▸ What this task involves: Reply with one number: the count of lines in the data that hold the string "PLYP".

▸ Excerpted records:
================================
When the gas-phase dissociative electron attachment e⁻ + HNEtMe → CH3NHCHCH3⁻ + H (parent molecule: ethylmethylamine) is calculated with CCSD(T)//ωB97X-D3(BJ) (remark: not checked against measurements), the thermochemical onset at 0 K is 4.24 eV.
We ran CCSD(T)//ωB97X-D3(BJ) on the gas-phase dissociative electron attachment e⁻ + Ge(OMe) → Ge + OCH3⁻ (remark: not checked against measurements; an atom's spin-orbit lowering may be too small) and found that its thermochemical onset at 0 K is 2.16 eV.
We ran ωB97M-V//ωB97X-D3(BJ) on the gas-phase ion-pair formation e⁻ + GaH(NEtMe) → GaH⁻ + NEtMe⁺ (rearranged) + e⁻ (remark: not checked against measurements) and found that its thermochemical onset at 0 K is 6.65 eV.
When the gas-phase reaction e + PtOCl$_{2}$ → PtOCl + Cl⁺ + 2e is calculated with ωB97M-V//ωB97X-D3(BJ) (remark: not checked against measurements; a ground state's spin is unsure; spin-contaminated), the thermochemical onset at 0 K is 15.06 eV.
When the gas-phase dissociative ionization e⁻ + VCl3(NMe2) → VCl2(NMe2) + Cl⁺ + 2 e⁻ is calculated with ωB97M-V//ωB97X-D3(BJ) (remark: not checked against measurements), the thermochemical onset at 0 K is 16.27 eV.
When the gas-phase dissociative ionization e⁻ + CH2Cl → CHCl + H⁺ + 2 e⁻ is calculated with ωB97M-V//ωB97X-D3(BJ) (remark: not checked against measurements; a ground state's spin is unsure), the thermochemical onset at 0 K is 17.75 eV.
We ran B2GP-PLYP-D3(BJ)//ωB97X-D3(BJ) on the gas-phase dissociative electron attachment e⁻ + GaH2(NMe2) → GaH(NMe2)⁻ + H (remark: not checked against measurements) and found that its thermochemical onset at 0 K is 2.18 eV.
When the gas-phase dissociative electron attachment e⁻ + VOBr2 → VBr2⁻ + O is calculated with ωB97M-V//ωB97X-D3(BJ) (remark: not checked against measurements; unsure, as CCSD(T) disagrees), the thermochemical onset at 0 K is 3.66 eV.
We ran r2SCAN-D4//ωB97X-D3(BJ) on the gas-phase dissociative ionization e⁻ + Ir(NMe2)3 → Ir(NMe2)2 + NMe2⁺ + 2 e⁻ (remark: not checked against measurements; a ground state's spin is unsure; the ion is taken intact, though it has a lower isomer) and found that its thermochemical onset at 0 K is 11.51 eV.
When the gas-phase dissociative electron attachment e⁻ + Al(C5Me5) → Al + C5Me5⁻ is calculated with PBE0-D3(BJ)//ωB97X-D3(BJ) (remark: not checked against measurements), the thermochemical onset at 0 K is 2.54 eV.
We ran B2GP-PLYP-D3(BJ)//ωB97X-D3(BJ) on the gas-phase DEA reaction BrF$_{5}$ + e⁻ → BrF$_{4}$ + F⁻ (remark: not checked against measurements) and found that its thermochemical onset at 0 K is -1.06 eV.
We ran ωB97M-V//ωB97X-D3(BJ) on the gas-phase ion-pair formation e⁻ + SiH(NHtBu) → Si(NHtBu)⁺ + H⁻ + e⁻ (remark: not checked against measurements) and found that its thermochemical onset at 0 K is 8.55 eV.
================================
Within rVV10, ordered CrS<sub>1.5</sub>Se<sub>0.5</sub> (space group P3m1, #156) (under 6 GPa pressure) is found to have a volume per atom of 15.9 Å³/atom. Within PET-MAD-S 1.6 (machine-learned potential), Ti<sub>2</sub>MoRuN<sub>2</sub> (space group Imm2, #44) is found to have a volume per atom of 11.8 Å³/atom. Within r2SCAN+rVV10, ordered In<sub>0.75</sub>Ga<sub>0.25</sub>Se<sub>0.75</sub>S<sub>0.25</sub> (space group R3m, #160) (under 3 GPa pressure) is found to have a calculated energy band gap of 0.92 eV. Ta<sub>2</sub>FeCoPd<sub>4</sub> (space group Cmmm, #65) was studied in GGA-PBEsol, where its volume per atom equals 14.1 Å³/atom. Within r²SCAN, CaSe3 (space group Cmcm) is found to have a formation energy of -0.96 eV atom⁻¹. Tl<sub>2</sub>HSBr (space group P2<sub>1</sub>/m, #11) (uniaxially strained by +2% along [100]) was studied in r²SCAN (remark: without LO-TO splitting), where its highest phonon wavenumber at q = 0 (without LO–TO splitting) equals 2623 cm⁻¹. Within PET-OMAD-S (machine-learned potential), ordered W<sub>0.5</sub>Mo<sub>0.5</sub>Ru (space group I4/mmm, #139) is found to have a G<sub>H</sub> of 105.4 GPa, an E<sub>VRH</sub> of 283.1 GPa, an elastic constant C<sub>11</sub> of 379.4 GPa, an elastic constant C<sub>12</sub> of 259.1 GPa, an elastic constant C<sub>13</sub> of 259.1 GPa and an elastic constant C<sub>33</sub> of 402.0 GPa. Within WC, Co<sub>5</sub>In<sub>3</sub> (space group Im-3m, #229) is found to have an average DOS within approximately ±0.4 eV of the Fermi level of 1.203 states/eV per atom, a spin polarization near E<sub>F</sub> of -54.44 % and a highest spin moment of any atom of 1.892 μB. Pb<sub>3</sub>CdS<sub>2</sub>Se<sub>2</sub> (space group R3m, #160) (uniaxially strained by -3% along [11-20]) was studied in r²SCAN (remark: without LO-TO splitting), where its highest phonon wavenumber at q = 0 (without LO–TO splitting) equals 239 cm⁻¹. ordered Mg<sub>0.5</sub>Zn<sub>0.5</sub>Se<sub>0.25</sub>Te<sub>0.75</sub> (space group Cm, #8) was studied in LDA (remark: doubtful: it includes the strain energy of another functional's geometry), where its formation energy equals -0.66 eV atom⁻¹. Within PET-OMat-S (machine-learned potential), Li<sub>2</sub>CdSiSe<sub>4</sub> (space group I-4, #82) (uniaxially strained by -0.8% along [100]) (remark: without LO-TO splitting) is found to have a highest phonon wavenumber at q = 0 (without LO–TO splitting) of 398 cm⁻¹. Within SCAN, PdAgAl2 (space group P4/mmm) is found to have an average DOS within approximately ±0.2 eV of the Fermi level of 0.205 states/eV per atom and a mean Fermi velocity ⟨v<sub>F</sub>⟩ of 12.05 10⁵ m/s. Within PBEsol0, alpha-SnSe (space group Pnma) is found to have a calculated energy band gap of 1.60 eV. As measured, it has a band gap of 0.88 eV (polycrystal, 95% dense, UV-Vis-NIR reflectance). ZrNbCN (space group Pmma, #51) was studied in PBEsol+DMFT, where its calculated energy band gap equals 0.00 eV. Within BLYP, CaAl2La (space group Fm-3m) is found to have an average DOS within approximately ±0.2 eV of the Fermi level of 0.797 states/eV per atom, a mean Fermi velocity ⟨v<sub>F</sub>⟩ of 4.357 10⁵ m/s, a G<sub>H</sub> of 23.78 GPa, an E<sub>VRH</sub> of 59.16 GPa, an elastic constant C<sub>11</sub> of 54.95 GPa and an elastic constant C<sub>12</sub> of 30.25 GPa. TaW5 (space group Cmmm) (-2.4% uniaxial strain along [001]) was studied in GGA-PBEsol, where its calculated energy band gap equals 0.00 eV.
================================
▸ Solution: 2